Thanks for 2 good laughs

§1. Everyone knows the IAF/IIP return to government won't do a thing since now the Badr Party (SCIRI = Iran Team)has (unofficially) stepped out of the Maliki puppet set-up.

§2. It was also "touching" to read Mr Tariq Yousef al-Asaal telling WaPo that he reports only to Iraq's central government.

"The interior minister himself appointed me for this position, and the prime minister knows about all of this," Asaal said.

That won't help Mr al-Asaal much when the Iran Team orders al-Maliki cancel off the Awakenings program - the U.S. blow-jobbing Iran as always accepting that - does it?

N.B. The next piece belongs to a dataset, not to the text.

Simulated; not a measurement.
{"formula": "Ca11InP9", "space_group": "Iba2", "property": "orbital make-up of the electronic states", "method": {"name": "r²SCAN, with Löwdin's projections of the states", "program": "our DFT code", "known_error": "In our tests on 61 crystals, our DFT code and VASP agreed within 0.05 eV on a centre and 1 point on a share nine times in ten, but another choice of orbitals often changes a share by 10 to 60% of itself, and typically moves a centre by 0.1 eV, or by 0.3 for an early metal's d and 0.7 for a metal's p."}, "notes": ["Our DFT code projects the states on free atoms' orbitals, made orthogonal by Löwdin's method, and our own script averages over energy, so counts and shares are approximate.", "A shell's centre is the mean energy of the middle 80% of its filled states, over all its element's atoms, and its marks are the means around their 10% and 90% points. Its count includes its share of the bonds, so a formally empty shell has one too.", "Energies are from the valence-band top, and states are counted down to −17 eV. A shell may have gaps between its marks, so its centre is a mean and needn't be a level. Weight in a distant band can pull a mark far out, and the centre too.", "The shares of the highest filled and the lowest empty state are means over any states that are degenerate with them. Those within 0.3 eV can differ, since a flatter band nearby can outweigh that state.", "The rest of the states lies in shells that aren't named, such as most elements' outer s, or in no orbital, as between the atoms. Most metals' empty p shells aren't projected on, so their neighbours' counts and shares take in part of that weight.", "The empty d shell of Ca is projected on for the shares, and not for the counts.", "The d shell of Ca is wide enough to take in part of the neighbours' states, so its weight in the filled states can be too high.", "These states are calculated without spin–orbit coupling, which would split In 5p.", "The remaining notes are on the crystal's structure and ground state.", "The gap in r²SCAN is typically 20 to 30% too narrow, by our tests."], "structure": {"cell": {"a": 10.895, "b": 11.769, "c": 15.229}, "sites": [["Ca", "4a", 0, 0, 0], ["Ca", "8c", 0.0806, 0.2786, 0.0202], ["Ca", "8c", 0.0923, 0.2761, 0.335], ["Ca", "8c", 0.1576, 0.1881, 0.6758], ["Ca", "8c", 0.1817, 0.4483, 0.5479], ["Ca", "8c", 0.1845, 0.4487, 0.8065], ["In", "4a", 0, 0, 0.279], ["P", "4b", 0, 0.5, 0.4261], ["P", "8c", 0.0295, 0.4082, 0.1795], ["P", "8c", 0.135, 0.1224, 0.1736], ["P", "8c", 0.1451, 0.139, 0.8632], ["P", "8c", 0.1697, 0.1772, 0.4962]], "relaxed_in": "r²SCAN", "starting_structure": "a guess, made by putting other elements into another crystal's structure, and relaxing or resizing it with learned potentials"}, "values": {"filled_shells": {"In 5s": {"electrons_per_atom": 1.1, "centre_eV": -6.58, "lower_mark_eV": -10.4, "upper_mark_eV": -3.9}, "In 5p": {"electrons_per_atom": 2.1, "centre_eV": null, "lower_mark_eV": null, "upper_mark_eV": -1.4}, "P 3p": {"electrons_per_atom": 4.7, "centre_eV": -1.72, "lower_mark_eV": -3.4, "upper_mark_eV": -0.6}}, "shares_within_0.3_eV_of_the_valence_band_top_percent": {"P 3p": 79, "Ca 3d": 16, "In 5p": 1, "the rest": 4}, "shares_within_0.3_eV_of_the_conduction_band_bottom_percent": {"Ca 3d": 64, "P 3p": 12, "In 5s": 5, "In 5p": 4, "the rest": 15}, "shares_of_the_highest_filled_state_percent": {"P 3p": 85, "Ca 3d": 10, "In 5p": 2, "the rest": 4}, "shares_of_the_lowest_empty_state_percent": {"Ca 3d": 63, "P 3p": 15, "In 5s": 5, "In 5p": 3, "the rest": 13}}, "ground_state": {"method": "r²SCAN", "program": "our DFT code", "energy_above_hull_meV_per_atom": 0, "magnetic_order": "none"}, "notes_on_the_results": {"notes": ["Part of In 5p lies far down, among the s bands, which pull its lower mark down to −9.5 eV, and can pull its centre too, which comes out at −4.69 eV, so neither is given as a value."]}, "run_times": {"this_property": ["Our DFT code, r²SCAN single point with density of states, 2 runs (42 atoms, 3×3×3 k-mesh, 7×7×7 k-mesh for the density of states): 4.3 to 4.7 min each on 16 vCPUs (AMD EPYC).", "Of these, the runs added for the analysis of the shells (methods run: r²SCAN) used 69 vCPU-minutes.", "Of these, the runs added for the analysis of the band edges (methods run: r²SCAN) used 74 vCPU-minutes.", "A calculation may also rest on runs that weren't added for it."]}}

§3. Let's face it: Maliki has to choose between the US Team (Al-Qaida) and the Iran Team (Sistani, Badr) and is therefore dead meat, isn't he?

United Nations (Finland)



There you go again misrepresenting my views: I would never call you a "poopyhead".

Had you been reading carefully then you'd find that my word of choice for you is "peepeehead".



Here's an update on the Aljazeera scandal:

Iraqi Government to Sue Aljazeera

Are you ever going to get around to re-addressing that Daniel Kimmage report from 2007?


Heavens Marc you can be so childish sometimes. You have always injected your person into the narrative of Abu Aardvard so why do you act all surprised and hurt when others take issue with your person?